If you join this group let us know why and how you are using 3d printing in learning and education.
I am a homeschooling dad (technically not yet), my son is almost two, and he has lots of 3d printed things to play with. I also do 3d printing with older kids too. I will post more stuff soon. My goal is to engage his interests and at the same time, provide a pathway to learning about design and engineering concepts.
“Play is the highest form of research.” - Albert Einstein
We're really into the idea of "Process Based Learning" and 3D printing (and the design process) have become very front-and-center in being an example of how to support learning. Would love people to comment below with examples of how 3D printing supports students learning about the 'learning process' I'll kick it off with our example (and attempt to post the example in the things folder):
Here's the quick and dirty of it: http://currieosity.blogspot.ca/2016/03/the-design-flaw-in-ai.html
Here's the excerpt I point to (sans graphics)
"Defining the Problem
HL approaches me looking for a way to reward the students who won her robotics competition.
I listen and connect to what it is she is looking to do. Ultimately it comes down to using the new school 3D printer (An Ultimaker 2 Extended!) to do something for the students we've never been able to do before.
Ideation and Pitching.
I take the idea away and work up three potential solutions to present to her (informally)
She chooses elements of two of those ideas that work best. Taking advantage of our growing local Maker economy using coins for PLA we will be supplement the winner's Maker account by giving them a unique coin that can be cashed-in for an extra 150cm of plastic.
I work up the prototypes and have them ready for when she needs to gift them to the students.
During this phase, I have to learn the programs, rely on help from local experts and mentors, and design and redesign as I look for feedback.
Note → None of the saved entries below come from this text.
Relaxed structures: P6222 TaGe2(0001) on P63/mmc Ho(0001)

4 cells of TaGe2(0001) on 7 of Ho(0001), with [2-1-10] along [5-4-10]; the film is strained by −3.9% and −3.9% in the plane and +2.0% along its normal. The learned potential PET-MAD placed the film on the substrate, for up to three pairs of terminations. DFT then relaxed up to 6 Å on each side of the interface, with the rest of the substrate held and the rest of the film rigid, and the same atoms of each slab alone.

The interface (48 Ge, 35 Ho and 24 Ta atoms), relaxed in r2SCAN+rVV10:
107
Lattice="-1.7974 9.3393 0 -7.1894 -6.2262 0 0 0 40.32" pbc="T T F"
Ho -7.189 -2.088 7.37
Ho -3.594 -2.088 7.37
Ho -5.392 1.025 7.37
Ho -1.797 1.025 7.37
Ho -7.189 4.138 7.37
Ho -3.594 4.138 7.37
Ho -1.797 7.251 7.37
Ho -7.189 -4.154 10.127
Ho -5.391 -1.041 10.127
Ho -1.797 -1.041 10.127
Ho -7.189 2.073 10.127
Ho -3.594 2.073 10.127
Ho -5.391 5.186 10.127
Ho -1.797 5.186 10.127
Ho -7.189 -2.075 13
Ho -3.595 -2.075 13
Ho -5.392 1.038 13
Ho -1.797 1.038 13
Ho -7.189 4.151 13
Ho -3.595 4.151 13
Ho -1.797 7.264 13
Ho -5.437 -1.031 15.727
Ho -1.761 -1.036 15.746
Ho -5.379 5.125 15.712
Ho -7.156 -4.106 15.802
Ho -3.608 2.045 15.78
Ho -7.24 2.066 15.769
Ho -1.817 5.177 15.855
Ho -3.636 -2.155 18.34
Ho -5.266 0.919 18.59
Ho -1.793 1.094 18.64
Ho -3.7 4.112 18.624
Ho -7.142 4.039 18.657
Ho -7.084 -2.104 18.876
Ho -1.931 7.262 18.863
Ge -4.603 -1.036 20.836
Ge -4.351 6.186 20.839
Ge -3.604 1.603 20.973
Ge -5.354 3.576 21.02
Ge -0.796 2.079 21.098
Ge -8.161 3.074 21.098
Ta -5.333 -3.632 21.422
Ta -1.834 -0.546 21.409
Ta -6.337 1.041 21.448
Ge -7.157 -1.511 21.503
Ta -2.613 4.133 21.461
Ge -1.79 6.678 21.493
Ta -3.578 -2.088 23.341
Ta -7.17 -5.199 23.541
Ge -2.745 0.549 23.522
Ta -4.474 2.584 23.498
Ge -6.206 4.616 23.531
Ge -6.291 -2.619 23.616
Ge -5.322 -0.025 23.57
Ge -7.218 2.093 23.599
Ge -1.733 3.069 23.602
Ge -3.627 5.194 23.578
Ge -2.659 7.788 23.611
Ta -8.07 -0.528 23.743
Ge -4.009 -3.379 25.808
Ge -3.14 -0.792 25.803
Ge -4.915 1.277 25.837
Ge -4.032 3.889 25.838
Ge -6.717 -3.9 25.866
Ta -5.836 -1.299 25.895
Ge -0.433 -0.273 25.866
Ge -7.618 0.82 25.905
Ta -2.229 1.778 25.893
Ta -6.718 3.388 25.894
Ge -1.33 4.348 25.905
Ta -3.112 6.468 25.896
Ta -5.373 -3.643 28.165
Ge -7.178 -1.596 28.168
Ge -4.465 -1.02 28.167
Ta -1.778 -0.53 28.165
Ta -6.271 1.027 28.165
Ge -3.583 1.517 28.168
Ge -0.871 2.093 28.167
Ge -8.076 3.073 28.168
Ge -5.364 3.65 28.167
Ta -2.677 4.14 28.165
Ge -4.482 6.186 28.168
Ge -1.769 6.763 28.167
Ta -7.167 -5.2 30.411
Ta -3.572 -2.087 30.411
Ta -8.065 -0.531 30.411
Ta -4.471 2.583 30.411
Ge -6.302 -2.638 30.462
Ge -5.334 0.019 30.454
Ge -2.707 0.475 30.462
Ge -7.201 2.032 30.462
Ge -1.74 3.133 30.454
Ge -6.233 4.689 30.454
Ge -3.606 5.145 30.462
Ge -2.638 7.802 30.454
Ta -5.816 -1.303 32.605
Ta -2.221 1.81 32.605
Ta -6.715 3.367 32.605
Ta -3.12 6.48 32.605
Ge -6.722 -3.934 32.849
Ge -4.018 -3.341 32.847
Ge -3.127 -0.821 32.849
Ge -0.423 -0.228 32.847
Ge -7.621 0.735 32.849
Ge -4.916 1.328 32.847
Ge -4.026 3.848 32.849
Ge -1.322 4.441 32.847

The strained slab of P6222 TaGe2(0001) alone (48 Ge and 24 Ta atoms), relaxed in r2SCAN+rVV10:
72
Lattice="-1.7974 9.3393 0 -7.1894 -6.2262 0 0 0 25.6" pbc="T T F"
Ge -7.308 -1.538 6.831
Ge -4.328 -1.088 6.832
Ge -4.595 6.264 6.836
Ge -1.649 6.675 6.838
Ge -3.617 1.638 6.865
Ge -0.829 1.96 6.868
Ge -8.1 3.218 6.86
Ge -5.333 3.494 6.862
Ta -5.393 -3.608 7.239
Ta -1.737 -0.558 7.239
Ta -6.243 0.98 7.239
Ta -2.71 4.157 7.239
Ge -2.724 0.533 9.321
Ge -7.217 2.088 9.319
Ge -1.723 3.068 9.322
Ge -6.217 4.626 9.319
Ta -7.165 -5.203 9.404
Ge -6.325 -2.577 9.352
Ta -3.571 -2.09 9.38
Ta -8.065 -0.535 9.38
Ge -5.311 -0.048 9.353
Ta -4.471 2.578 9.404
Ge -3.63 5.204 9.35
Ge -2.615 7.736 9.351
Ge -6.722 -3.876 11.635
Ge -4.02 -3.415 11.629
Ge -3.123 -0.766 11.629
Ge -0.421 -0.305 11.635
Ge -7.616 0.79 11.628
Ge -4.914 1.251 11.635
Ge -4.026 3.906 11.634
Ge -1.324 4.367 11.63
Ta -5.818 -1.313 11.681
Ta -2.224 1.801 11.674
Ta -6.717 3.357 11.672
Ta -3.122 6.47 11.68
Ta -5.37 -3.648 13.941
Ge -7.174 -1.601 13.943
Ge -4.462 -1.025 13.942
Ta -1.775 -0.535 13.941
Ta -6.268 1.022 13.941
Ge -3.58 1.512 13.943
Ge -0.868 2.088 13.942
Ge -8.073 3.068 13.943
Ge -5.361 3.645 13.942
Ta -2.674 4.135 13.941
Ge -4.478 6.181 13.943
Ge -1.766 6.758 13.942
Ta -7.163 -5.205 16.187
Ge -6.299 -2.643 16.237
Ta -3.569 -2.092 16.187
Ta -8.062 -0.536 16.187
Ge -5.331 0.014 16.23
Ge -2.704 0.47 16.237
Ge -7.197 2.027 16.237
Ta -4.467 2.578 16.187
Ge -1.736 3.128 16.23
Ge -6.23 4.684 16.23
Ge -3.603 5.14 16.237
Ge -2.635 7.797 16.23
Ta -5.813 -1.308 18.381
Ta -2.218 1.805 18.381
Ta -6.712 3.362 18.381
Ta -3.117 6.475 18.381
Ge -6.719 -3.939 18.625
Ge -4.014 -3.346 18.622
Ge -3.124 -0.826 18.625
Ge -0.42 -0.233 18.622
Ge -7.618 0.73 18.625
Ge -4.913 1.323 18.622
Ge -4.023 3.843 18.625
Ge -1.318 4.437 18.622
Relaxed structures from a DFT study of an O vacancy near the interface of amorphous HfO2 on monolayer MoS2

They can include metastable forms and reference structures, such as a clean host or a free molecule. Learned potentials proposed many of the starting structures, and made any amorphous part.

A reaction's end (H10Hf46Mo16O95S32, charge +2), relaxed in HSE06+D3(BJ):
199
Lattice="12.6898 0 0 0 10.9897 0 0 0 19.6023" pbc="T T T"
S 1.218 7.068 1.44
S 10.731 7.055 1.44
S 2.814 9.844 1.441
S 12.329 9.849 1.422
S 1.215 1.587 1.48
S 4.383 1.594 1.468
S 7.559 1.589 1.467
S 10.741 1.601 1.503
S 2.794 4.328 1.49
S 5.976 4.317 1.476
S 9.159 4.307 1.497
S 12.315 4.314 1.476
S 4.377 7.082 1.472
S 7.556 7.069 1.454
S 5.971 9.846 1.475
S 9.146 9.858 1.456
Mo 10.749 8.906 2.95
Mo 2.8 0.672 3.005
Mo 5.975 0.672 3.008
Mo 9.139 0.674 3.008
Mo 12.323 0.656 3.011
Mo 1.212 3.419 3.022
Mo 4.389 3.421 3.012
Mo 7.559 3.412 3.016
Mo 10.74 3.421 3.047
Mo 2.801 6.167 3.003
Mo 5.973 6.162 2.997
Mo 9.139 6.16 2.994
Mo 12.324 6.16 2.986
Mo 1.217 8.908 2.957
Mo 4.391 8.915 2.991
Mo 7.554 8.906 2.98
S 1.202 1.585 4.536
S 4.394 1.593 4.534
S 5.973 4.343 4.544
S 1.218 7.091 4.517
S 4.392 7.087 4.533
S 7.555 7.087 4.527
S 10.726 7.087 4.497
S 2.791 9.802 4.507
S 5.979 9.82 4.538
S 9.156 9.791 4.478
S 12.333 9.791 4.489
S 7.552 1.581 4.553
S 10.718 1.559 4.563
S 2.808 4.343 4.561
S 9.136 4.345 4.561
S 12.33 4.358 4.559
H 2.844 0.996 6.326
H 2.645 0.264 6.364
H 11.364 7.867 6.598
H 8.948 10.006 6.666
H 8.951 3.408 7.138
O 12.118 7.783 7.19
O 11.889 10.686 7.188
O 12.002 2.499 7.356
H 6.265 5.413 7.425
O 9.132 10.646 7.357
Hf 10.642 1.136 7.459
O 6.75 6.244 7.542
O 3.473 6.543 7.633
O 8.884 2.799 7.888
O 5.279 3.891 7.859
O 4.281 9.83 7.922
O 1.307 4.824 7.974
O 1.916 9.885 8.011
O 2.665 2.661 8.165
Hf 3.483 4.661 8.214
O 5.146 1.119 8.289
Hf 12.571 6.131 8.348
O 11.113 4.859 8.427
Hf 3.09 0.604 8.463
Hf 12.681 9.461 8.477
Hf 3.204 8.226 8.594
O 7.536 8.912 8.551
Hf 6.597 2.61 8.668
Hf 0.661 2.953 8.693
Hf 6.001 10.226 8.841
O 1.168 7.666 8.977
O 7.507 0.655 9.232
O 1.04 1.067 9.327
Hf 7.18 6.955 9.274
O 10.496 0.629 9.378
O 10.752 8.75 9.441
Hf 9.136 9.956 9.406
O 9.125 6.321 9.45
O 5.224 7.912 9.527
O 7.474 4.357 9.608
Hf 9.602 4.301 9.676
O 3.669 5.112 10.169
O 3.225 0.185 10.382
O 11.325 3.095 10.435
O 12.29 6.369 10.369
O 5.998 2.483 10.548
O 1.092 3.699 10.531
O 0.473 9.695 10.469
O 2.992 8.115 10.678
O 5.843 10.496 10.778
O 8.701 2.622 10.943
O 8.497 8.45 10.869
Hf 10.221 7.237 10.964
O 6.428 6.144 11.092
Hf 4.54 6.85 11.249
Hf 0.872 7.852 11.19
Hf 1.227 0.475 11.277
Hf 10.398 1.506 11.264
O 8.945 10.878 11.281
Hf 7.175 1.006 11.411
O 10.335 5.209 11.4
Hf 6.809 4.11 11.618
Hf 2.826 3.953 11.735
Hf 12.294 4.591 11.723
Hf 4.118 10.165 11.926
O 1.519 5.512 12.057
O 11.674 8.107 12.103
O 12.118 0.758 12.212
O 2.061 2.107 12.32
O 4.9 4.134 12.398
O 5.169 8.469 12.431
O 2.167 10.204 12.529
Hf 8.318 9.239 12.768
O 4.654 0.6 13.044
O 6.975 2.372 13.01
O 8.218 4.647 13.03
O 9.335 7.333 13.001
O 3.771 6.443 13.129
O 1.53 7.874 13.054
O 9.874 1.67 13.241
O 7.192 10.822 13.158
O 12.435 3.513 13.39
O 10.017 9.778 13.501
O 12.241 6.096 13.719
O 2.764 4.051 13.781
Hf 11.207 0.332 14.145
Hf 1.796 6.085 14.079
Hf 11.103 7.91 14.076
O 6.07 5.898 14.22
Hf 1.396 2.497 14.266
Hf 8.621 2.997 14.277
Hf 5.041 7.665 14.323
Hf 8.109 6.251 14.414
O 7.212 8.266 14.351
Hf 1.646 9.419 14.425
Hf 5.997 0.871 14.465
Hf 4.683 4.449 14.515
O 12.301 9.574 14.495
O 1.786 0.472 14.755
O 3.605 9.041 14.842
O 4.833 2.456 15.156
O 10.065 6.163 15.163
Hf 11.626 4.76 15.26
O 12.5 1.685 15.376
O 10.271 3.231 15.443
O 0.983 4.532 15.413
O 1.332 7.53 15.425
O 7.603 1.774 15.528
O 7.89 4.501 15.517
O 3.503 5.873 15.498
O 5.763 10.293 15.661
O 10.235 0.501 15.816
O 10.039 8.677 15.879
O 2.305 2.54 16.173
O 5.299 7.792 16.343
O 12.039 6.455 16.538
O 7.898 6.918 16.469
O 5.332 4.478 16.61
Hf 7.109 8.876 16.571
O 1.694 9.619 16.694
Hf 1.335 0.651 16.794
Hf 3.949 9.459 16.858
Hf 11.284 2.029 17.064
Hf 4.288 2.392 17.13
Hf 10.226 7.091 17.142
O 8.132 10.493 17.135
O 11.872 4.009 17.218
O 3.396 0.477 17.345
Hf 7.257 5.044 17.331
Hf 0.868 7.684 17.323
O 12.113 0.077 17.439
Hf 1.266 3.94 17.367
Hf 10.303 10.149 17.369
Hf 7.808 1.52 17.508
Hf 3.85 5.946 17.487
O 3.123 7.869 17.82
O 5.868 1.52 17.923
O 1.694 5.877 17.908
O 11.667 8.434 17.965
O 0.591 2.154 18.054
O 7.874 3.405 18.128
O 3.311 3.949 18.064
O 5.711 9.402 18.13
O 9.789 1.222 18.197
O 9.204 5.633 18.226
O 9.022 8.495 18.259
O 5.726 6.078 18.509
H 5.895 10.267 18.515
H 9.577 4.852 18.64
H 5.899 6.87 19.023
H 8.881 8.345 19.194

Design Thinking: Better results than I would have started with because it involved the work of many for the benefit of many. More than that, I became more skilled AND more knowledgeable because of my work with technology.
According to the Innographer - this should count as Double Looped Learning: https://en.wikipedia.org/wiki/Double_loop_learning otherwise known as the engine that drives the success of Design Thinking.
Learning is not a product based economy. Our schools often result in a product based economy because it's efficient, mobile, and universal. Unfortunately, it's why so many have argued that the Industrial Model of education is broken; learning is a process."